Our ancestors merited ten miracles in the Bet Mikdash: no woman ever aborted because of the stench of the sacrificial meat; the sacrificial meat never went off; no fly was ever seen in the slaughterhouse; the High Priest never had an seminal emission of Yom Kippur; the rains never quenched the twigs on the fire stack; the wind never wafted the column of smoke; no defect was ever found in the Omer, in the two loaves and the Shewbread; they stood crowded but had enough room to prostrate themselves; no snake or scorpion ever caused injury in Jerusalem; no person ever said there is no room for me to stay in Jerusalem.

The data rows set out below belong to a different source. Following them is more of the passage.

ThUPt2 [Pmmn], interstitial H by r2SCAN meta-GGA => H binding energy (one added atom) 0.33 eV, change in cell volume induced by one extra hydrogen atom -1.8 Å3, H-induced change in net cell magnetic moment (one atom added) 0.62 μ_B
WIrSi [Pnma], point defect Hᵢ by r2SCAN meta-GGA => H binding energy (one added atom) -0.83 eV, change in cell volume induced by one extra hydrogen atom 1.7 Å3, H-induced change in net cell magnetic moment (one atom added) 1.46 μ_B
ordered Zr₀.₅Ti₀.₅N [R3̄m], point defect Hᵢ by r2SCAN meta-GGA => H binding energy (one added atom) -1.69 eV, change in cell volume induced by one extra hydrogen atom 2.8 Å3, H-induced change in net cell magnetic moment (one atom added) 0.00 μ_B
HfTaMo2C4 [Pnnm], interstitial H by r2SCAN meta-GGA => H binding energy (one added atom) -2.00 eV, change in cell volume induced by one extra hydrogen atom 2.6 Å3, H-induced change in net cell magnetic moment (one atom added) 0.00 μ_B
Nb6Ni8Sn9 [F-43m], interstitial H by r2SCAN meta-GGA => H binding energy (one added atom) -0.64 eV, change in cell volume induced by one extra hydrogen atom 2.9 Å3, H-induced change in net cell magnetic moment (one atom added) 0.00 μ_B
FeNi₂Rh [P4/mmm], point defect Hᵢ by r2SCAN meta-GGA => H binding energy (one added atom) 0.06 eV, change in cell volume induced by one extra hydrogen atom 2.4 Å3, H-induced change in net cell magnetic moment (one atom added) 0.29 μ_B, net magnetic moment reduction caused by one added H atom -0.29 μ_B
LiScTe₂ [P3m1], point defect Hᵢ by r2SCAN meta-GGA => H binding energy (one added atom) -1.44 eV, change in cell volume induced by one extra hydrogen atom 2.9 Å3, H-induced change in net cell magnetic moment (one atom added) 1 μ_B
Pd3PtAs8 [P21/c], interstitial H by r2SCAN+rVV10 => H binding energy (one added atom) -0.98 eV, change in cell volume induced by one extra hydrogen atom 8.1 Å3, H-induced change in net cell magnetic moment (one atom added) 0.00 μ_B
TaGeSi [P6₁22], point defect Hᵢ by r2SCAN meta-GGA => H binding energy (one added atom) -0.95 eV, change in cell volume induced by one extra hydrogen atom 3.5 Å3, H-induced change in net cell magnetic moment (one atom added) 0.00 μ_B
ordered HfGe₀.₅Si₁.₅ [C2], point defect Hᵢ by r2SCAN meta-GGA => H binding energy (one added atom) -0.44 eV, change in cell volume induced by one extra hydrogen atom 3.2 Å3, H-induced change in net cell magnetic moment (one atom added) 0.00 μ_B
TaWTcC₂N [Amm2], point defect Hᵢ by r2SCAN meta-GGA => H binding energy (one added atom) -1.27 eV, change in cell volume induced by one extra hydrogen atom 2.6 Å3, H-induced change in net cell magnetic moment (one atom added) 0.00 μ_B
La₄Ti₂₆N₃₉ [P1], point defect Hᵢ by r2SCAN meta-GGA => H binding energy (one added atom) 0.86 eV, change in cell volume induced by one extra hydrogen atom -0.2 Å3, H-induced change in net cell magnetic moment (one atom added) 1 μ_B
Ni₂Pd₄Pt₃ [I4/mmm], point defect Hᵢ by r2SCAN meta-GGA => H binding energy (one added atom) 0.08 eV, change in cell volume induced by one extra hydrogen atom 3.6 Å3, H-induced change in net cell magnetic moment (one atom added) -1.2 μ_B, net magnetic moment reduction caused by one added H atom 1.20 μ_B
PdIn₃ [Pnma], point defect Hᵢ by r2SCAN meta-GGA => H binding energy (one added atom) -0.71 eV, change in cell volume induced by one extra hydrogen atom 7.2 Å3, H-induced change in net cell magnetic moment (one atom added) 0.00 μ_B
Y₂AlCrO₆ [P2₁/c], point defect Hᵢ by r2SCAN+U => H binding energy (one added atom) -2.56 eV, change in cell volume induced by one extra hydrogen atom 9.8 Å3, H-induced change in net cell magnetic moment (one atom added) 1 μ_B
Mg₄Co₇Ge [Amm2], point defect Hᵢ by r2SCAN meta-GGA => H binding energy (one added atom) -0.06 eV, change in cell volume induced by one extra hydrogen atom 2.1 Å3, H-induced change in net cell magnetic moment (one atom added) -0.63 μ_B, net magnetic moment reduction caused by one added H atom 0.63 μ_B
TiWC₂ [P6₃/mmc], point defect Hᵢ by r2SCAN meta-GGA (remark: in a cell of 24 atoms) => H binding energy (one added atom) -1.53 eV, change in cell volume induced by one extra hydrogen atom 2.5 Å3
half-Heusler HfCoSb [F4̄3m], point defect Hᵢ by r2SCAN+rVV10 => H binding energy (one added atom) -1.27 eV, change in cell volume induced by one extra hydrogen atom 3.6 Å3, H-induced change in net cell magnetic moment (one atom added) 0.89 μ_B
Ti₄TaN₄ [I4/m], point defect Hᵢ by r2SCAN meta-GGA (remark: in a cell of 18 atoms) => H binding energy (one added atom) 0.48 eV, change in cell volume induced by one extra hydrogen atom 0.2 Å3
TiFeCo₂ [P4/mmm], point defect Hᵢ by r2SCAN meta-GGA => H binding energy (one added atom) 0.02 eV, change in cell volume induced by one extra hydrogen atom 2.5 Å3, H-induced change in net cell magnetic moment (one atom added) 0.83 μ_B, net magnetic moment reduction caused by one added H atom -0.83 μ_B
ZnBeTe₂ [I4̄2d], point defect Hᵢ by r2SCAN+rVV10 => H binding energy (one added atom) -2.04 eV, change in cell volume induced by one extra hydrogen atom 4.5 Å3, H-induced change in net cell magnetic moment (one atom added) 0.00 μ_B
LiMnPO₄ [Pnma], point defect Hᵢ by r2SCAN+U => H binding energy (one added atom) -2.05 eV, change in cell volume induced by one extra hydrogen atom 2.5 Å3, H-induced change in net cell magnetic moment (one atom added) 1 μ_B
HfTaB₄ [Immm], point defect Hᵢ by r2SCAN meta-GGA => H binding energy (one added atom) -2.34 eV, change in cell volume induced by one extra hydrogen atom 2.8 Å3, H-induced change in net cell magnetic moment (one atom added) 0.00 μ_B
NbW2C3 [P-62m], interstitial H by r2SCAN meta-GGA => H binding energy (one added atom) -0.05 eV, change in cell volume induced by one extra hydrogen atom 2.2 Å3, H-induced change in net cell magnetic moment (one atom added) 0.00 μ_B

Now, why do I think that this is a pious list of mishaps that actually did happen!? The stench from the burning meat must sometimes have been unbearable - particularly on festivals when many sacrifices were offered. If the High Priest had a seminal emission during Yom Kippur he became disqualified for that ritual. (One of the reasons for my thinking that we have hear a list of this that actually did happen, is because Yoma 1:1 specifically says that in the days prior to Yom Kippur a substitute was always arranged for the High Priest in case he became polluted by a seminal discharge and thus prevented from carrying out his duties. Another reason for my wicked disbelief is the fact that the Gemara [Yoma 21b] specifically says that at the end of Sukkot everyone would anxiously watch which way the wind blew the column of smoke arising from the main fire stack, because by popular superstition this would indicate what kind of year it would be.) The Omer was a measure of barely offered on the second day of Pesaĥ; the two loaves were offered on Shavu'ot; and the Shewbread was offered after the Musaf sacrifice every Shabbat. However, the last item on the list is true to this very day - unfortunately!

This concludes our study of the second chapter of this tractate.